European Commission must make contacts with tobacco lobby public

European Ombudsman Emily O'Reilly today published her recommendations regarding the European Commission’s contacts with the tobacco lobby, calling for a proactive policy under which all meetings and reports on such meetings would be placed on the Commission’s website. Commenting on the recommendations, SP Euro-MP Dennis de Jong said: 'Dutch Commissioner Frans Timmermans promised us that he would quickly make the Commission more transparent, but he has also refused up to now to make public all data regarding meetings with the tobacco industry. The Ombudsman has made mincemeat of this position, which she argues is in conflict with the rules established by the World Health Organisation (WHO). The Commission, moreover, should know better. Recently Maltese Commissioner John Dalli had to step down on suspicion of corruption related to the tobacco industry. Furthermore, the Commission works closely with the tobacco industry to combat cigarette smuggling. So there’s every reason to publish all such contacts on the Commission’s website, as the Ombudsman asks them to do.’

The Ombudsman’s recommendation followed a complaint from the lobby watchdog Corporate Europe Observatory. They had asked for the details to be made public, but the Commission did not find this necessary, because the department most involved, the Directorate General for Health (DG-Health) was already doing it, while everyone could after all request the documents through the ‘Wobbing’ website (named for a Dutch journalists’ slang term meaning “getting documents through Freedom of Information legislation.”). “The argument that the tobacco directive falls under the competence of DG Health, just doesn’t hold water,” says De Jong. “Contacts with the tobacco lobby extend to many other services. We’re talking intensively right now in the EP with Commission vice-president Kristina Georgieva about the many agreements the Commission has made with the tobacco industry for combatting counterfeiting and smuggling of cigarettes. As for what goes on in these meetings, they say they don’t want to give anything away, because the negotiations are still proceeding.
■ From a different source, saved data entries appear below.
{"formula": "Sc₅Sb₃", "sg": "P6₃/mcm, No. 193", "xc": "PBEsol", "remark": "the magnetic order is undecided", "maximum on-site magnetic moment [μ_B]": 0.12, "saturation magnetization [T]": 0.03, "absolute value of the spin polarization at E_F [%]": 2, "energy gain of the FM state over the most stable alternative spin configuration [meV per magnetic atom]": 1}
{"formula": "CoNiPt2", "sg": "P4/mmm", "xc": "r2SCAN+rVV10", "maximum on-site magnetic moment [μ_B]": 2.21, "saturation magnetization [T]": 0.84, "absolute value of the spin polarization at E_F [%]": 60, "energy gain of the FM state over the most stable alternative spin configuration [meV per magnetic atom]": 48}
{"formula": "PbMn19O20", "sg": "I4/m", "xc": "r2SCAN+U", "remark": "the magnetic order is undecided", "maximum on-site magnetic moment [μ_B]": 4.28, "saturation magnetization [T]": 0.13, "energy gain of the FM state over the most stable alternative spin configuration [meV per magnetic atom]": -50}
{"formula": "SrEuNb₂O₆", "sg": "Cmmm, No. 65", "xc": "r2SCAN", "remark": "the magnetic order is undecided", "maximum on-site magnetic moment [μ_B]": 6.77, "saturation magnetization [T]": 0.62, "absolute value of the spin polarization at E_F [%]": 10, "energy gain of the FM state over the most stable alternative spin configuration [meV per magnetic atom]": 2}
{"formula": "TiVF6", "sg": "P21/c", "xc": "r2SCAN+U", "maximum on-site magnetic moment [μ_B]": 1.56, "saturation magnetization [T]": 0.32, "energy gain of the FM state over the most stable alternative spin configuration [meV per magnetic atom]": 2}
{"formula": "Na₂FeHfS₄", "sg": "I-4, No. 82", "xc": "r2SCAN", "maximum on-site magnetic moment [μ_B]": 3.31, "saturation magnetization [T]": 0.00, "energy gain of the FM state over the most stable alternative spin configuration [meV per magnetic atom]": -14}
{"formula": "RbFeScF₆", "sg": "I-4m2, No. 119", "xc": "r2SCAN", "maximum on-site magnetic moment [μ_B]": 3.44, "saturation magnetization [T]": 0.34, "energy gain of the FM state over the most stable alternative spin configuration [meV per magnetic atom]": 0.0}
{"formula": "sanguite (KCuCl₃)", "sg": "P2₁/c, No. 14", "xc": "r2SCAN+rVV10", "maximum on-site magnetic moment [μ_B]": 0.58, "saturation magnetization [T]": 0.00, "energy gain of the FM state over the most stable alternative spin configuration [meV per magnetic atom]": -3}
{"formula": "NiO", "sg": "Fm-3m, No. 225", "xc": "r2SCAN+U+rVV10", "maximum on-site magnetic moment [μ_B]": 1.66, "saturation magnetization [T]": 0.00, "energy gain of the FM state over the most stable alternative spin configuration [meV per magnetic atom]": -113, "expt.": "ordered moment 1.8 μB (for Ni, neutron diffraction)"}
{"formula": "K2Cu2ClF5", "sg": "P4/mbm", "xc": "r2SCAN+rVV10", "maximum on-site magnetic moment [μ_B]": 0.67, "saturation magnetization [T]": 0.00, "energy gain of the FM state over the most stable alternative spin configuration [meV per magnetic atom]": -72}
{"formula": "Ca5Fe3O12", "sg": "P1", "xc": "r2SCAN", "remark": "the magnetic order is undecided", "maximum on-site magnetic moment [μ_B]": 2.87, "saturation magnetization [T]": 0.00, "absolute value of the spin polarization at E_F [%]": 0.0, "energy gain of the FM state over the most stable alternative spin configuration [meV per magnetic atom]": 0.0}
{"formula": "Cr3ReO8", "sg": "Cmmm", "xc": "r2SCAN", "maximum on-site magnetic moment [μ_B]": 2.23, "saturation magnetization [T]": 0.87, "absolute value of the spin polarization at E_F [%]": 100, "energy gain of the FM state over the most stable alternative spin configuration [meV per magnetic atom]": 26}
{"formula": "MgTi₂VPd₂", "sg": "P4/mmm, No. 123", "xc": "r2SCAN", "maximum on-site magnetic moment [μ_B]": 1.42, "saturation magnetization [T]": 0.00, "absolute value of the spin polarization at E_F [%]": 0.0, "energy gain of the FM state over the most stable alternative spin configuration [meV per magnetic atom]": -13}
{"formula": "Cr7Ni2Sb8", "sg": "P1", "xc": "r2SCAN", "maximum on-site magnetic moment [μ_B]": 3.43, "saturation magnetization [T]": 0.79, "absolute value of the spin polarization at E_F [%]": 50, "energy gain of the FM state over the most stable alternative spin configuration [meV per magnetic atom]": 4.2}
{"formula": "HgMoF3", "sg": "Pm-3m", "xc": "r2SCAN+U", "maximum on-site magnetic moment [μ_B]": 1.84, "saturation magnetization [T]": 0.00, "energy gain of the FM state over the most stable alternative spin configuration [meV per magnetic atom]": -64}
{"formula": "CaCo3O6", "sg": "Cm", "xc": "r2SCAN", "remark": "the magnetic order is undecided", "maximum on-site magnetic moment [μ_B]": 0.29, "saturation magnetization [T]": 0.00, "absolute value of the spin polarization at E_F [%]": 0.0, "energy gain of the FM state over the most stable alternative spin configuration [meV per magnetic atom]": -1}
{"formula": "HfCu", "sg": "Pm-3m", "xc": "PBE", "maximum on-site magnetic moment [μ_B]": 0.25, "saturation magnetization [T]": 0.19, "absolute value of the spin polarization at E_F [%]": 20, "energy gain of the FM state over the most stable alternative spin configuration [meV per magnetic atom]": 10.1}
{"formula": "LuFe₄Hf₃O₁₂", "sg": "P1, No. 1", "xc": "r2SCAN+U", "maximum on-site magnetic moment [μ_B]": 3.98, "saturation magnetization [T]": 0.00, "energy gain of the FM state over the most stable alternative spin configuration [meV per magnetic atom]": -20}
{"formula": "MnRhAs", "sg": "Pnma, No. 62", "xc": "r2SCAN", "maximum on-site magnetic moment [μ_B]": 3.91, "saturation magnetization [T]": 0.97, "absolute value of the spin polarization at E_F [%]": 12, "energy gain of the FM state over the most stable alternative spin configuration [meV per magnetic atom]": 29, "expt.": "MnRhAs (hexagonal Fe2P-type, P-62m): ordered moment 3.55 μB (for Mn, 6 K, neutron diffraction)"}
{"formula": "KCa₂CuO₂Cl₃", "sg": "P4/nmm, No. 129", "xc": "r2SCAN", "maximum on-site magnetic moment [μ_B]": 0.51, "saturation magnetization [T]": 0.00, "energy gain of the FM state over the most stable alternative spin configuration [meV per magnetic atom]": -90}
{"formula": "CrMoCl6", "sg": "P-31m", "xc": "r2SCAN+U+rVV10", "maximum on-site magnetic moment [μ_B]": 2.68, "saturation magnetization [T]": 0.00, "energy gain of the FM state over the most stable alternative spin configuration [meV per magnetic atom]": -81}
{"formula": "EuCN2", "sg": "I4/mcm", "xc": "r2SCAN+rVV10", "maximum on-site magnetic moment [μ_B]": 6.77, "saturation magnetization [T]": 1.55, "absolute value of the spin polarization at E_F [%]": 100, "energy gain of the FM state over the most stable alternative spin configuration [meV per magnetic atom]": 13}
{"formula": "NaFePO₅", "sg": "P-1, No. 2", "xc": "r2SCAN+U", "maximum on-site magnetic moment [μ_B]": 3.93, "saturation magnetization [T]": 0.00, "energy gain of the FM state over the most stable alternative spin configuration [meV per magnetic atom]": -140}
{"formula": "Gd2Cu6P5", "sg": "I4/mmm", "xc": "r2SCAN", "remark": "the magnetic order is undecided", "maximum on-site magnetic moment [μ_B]": 7.03, "saturation magnetization [T]": 0.82, "absolute value of the spin polarization at E_F [%]": 12, "energy gain of the FM state over the most stable alternative spin configuration [meV per magnetic atom]": 2}
{"formula": "NiMn₂N₂", "sg": "I4/mmm, No. 139", "xc": "r2SCAN", "maximum on-site magnetic moment [μ_B]": 3.19, "saturation magnetization [T]": 0.00, "absolute value of the spin polarization at E_F [%]": 0.0, "energy gain of the FM state over the most stable alternative spin configuration [meV per magnetic atom]": -152}
{"formula": "NpOsB₄", "sg": "Pbam, No. 55", "xc": "r2SCAN", "remark": "the magnetic order is undecided", "maximum on-site magnetic moment [μ_B]": 3.00, "saturation magnetization [T]": 0.00, "absolute value of the spin polarization at E_F [%]": 0.0, "energy gain of the FM state over the most stable alternative spin configuration [meV per magnetic atom]": -5}
{"formula": "U₂BC", "sg": "Cmcm, No. 63", "xc": "PBE", "maximum on-site magnetic moment [μ_B]": 0.66, "saturation magnetization [T]": 0.00, "absolute value of the spin polarization at E_F [%]": 0.0, "energy gain of the FM state over the most stable alternative spin configuration [meV per magnetic atom]": -2}
{"formula": "MnAuF5", "sg": "P4/mmm", "xc": "r2SCAN+U", "maximum on-site magnetic moment [μ_B]": 3.77, "saturation magnetization [T]": 0.00, "absolute value of the spin polarization at E_F [%]": 0.0, "energy gain of the FM state over the most stable alternative spin configuration [meV per magnetic atom]": -81}
{"formula": "Mn₃Si", "sg": "Pm-3n, No. 223", "xc": "r2SCAN", "maximum on-site magnetic moment [μ_B]": 2.92, "saturation magnetization [T]": 0.00, "absolute value of the spin polarization at E_F [%]": 0.0, "energy gain of the FM state over the most stable alternative spin configuration [meV per magnetic atom]": -192, "expt.": "Mn3Si (Fm-3m): ordered moment 0.19 μB (single crystal, for Mn, single-crystal neutron diffraction)"}
{"formula": "W2MnB2", "sg": "P4/mbm", "xc": "r2SCAN", "maximum on-site magnetic moment [μ_B]": 2.43, "saturation magnetization [T]": 0.00, "absolute value of the spin polarization at E_F [%]": 0.0, "energy gain of the FM state over the most stable alternative spin configuration [meV per magnetic atom]": -36}
{"formula": "EuCl₂·2H₂O", "sg": "C2/c, No. 15", "xc": "r2SCAN+D3", "remark": "the magnetic order is undecided", "maximum on-site magnetic moment [μ_B]": 6.83, "saturation magnetization [T]": 0.70, "energy gain of the FM state over the most stable alternative spin configuration [meV per magnetic atom]": 0.0}
{"formula": "YCoPH", "sg": "P4/nmm, No. 129", "xc": "r2SCAN", "remark": "the magnetic order is undecided", "maximum on-site magnetic moment [μ_B]": 0.64, "saturation magnetization [T]": 0.13, "absolute value of the spin polarization at E_F [%]": 34, "energy gain of the FM state over the most stable alternative spin configuration [meV per magnetic atom]": 0.0}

You certainly can’t call that transparent. The same goes for the way in which these agreements are put into practice by OLAF, the European anti-fraud service, about which we are given scant information. So it isn’t sufficient simply to know what’s said when DG Health meets with the tobacco industry; all the Commission’s different services must make such information public.'

In 2003 the WHO adopted the Framework Convention on Tobacco Control (FCTC), to which the European Union is party. The FCTC represents an attempt to reduce the influence of the tobacco lobby in a number of ways, including by reducing lobbyists’ contacts with governments and through engagements ensuring maximum transparency when it came to such contacts. ‘All the Commission’s fine words notwithstanding, this is the umpteenth example of their lax approach. We are still waiting on Timmerman’s proposals for an obligatory transparency register. Moreover, a study I had done in the area of budgetary control showed that the hundreds of advice groups appointed and consulted by the Commission are still not balanced in their membership. It would be a fine thing if the Commission matched deeds to words.’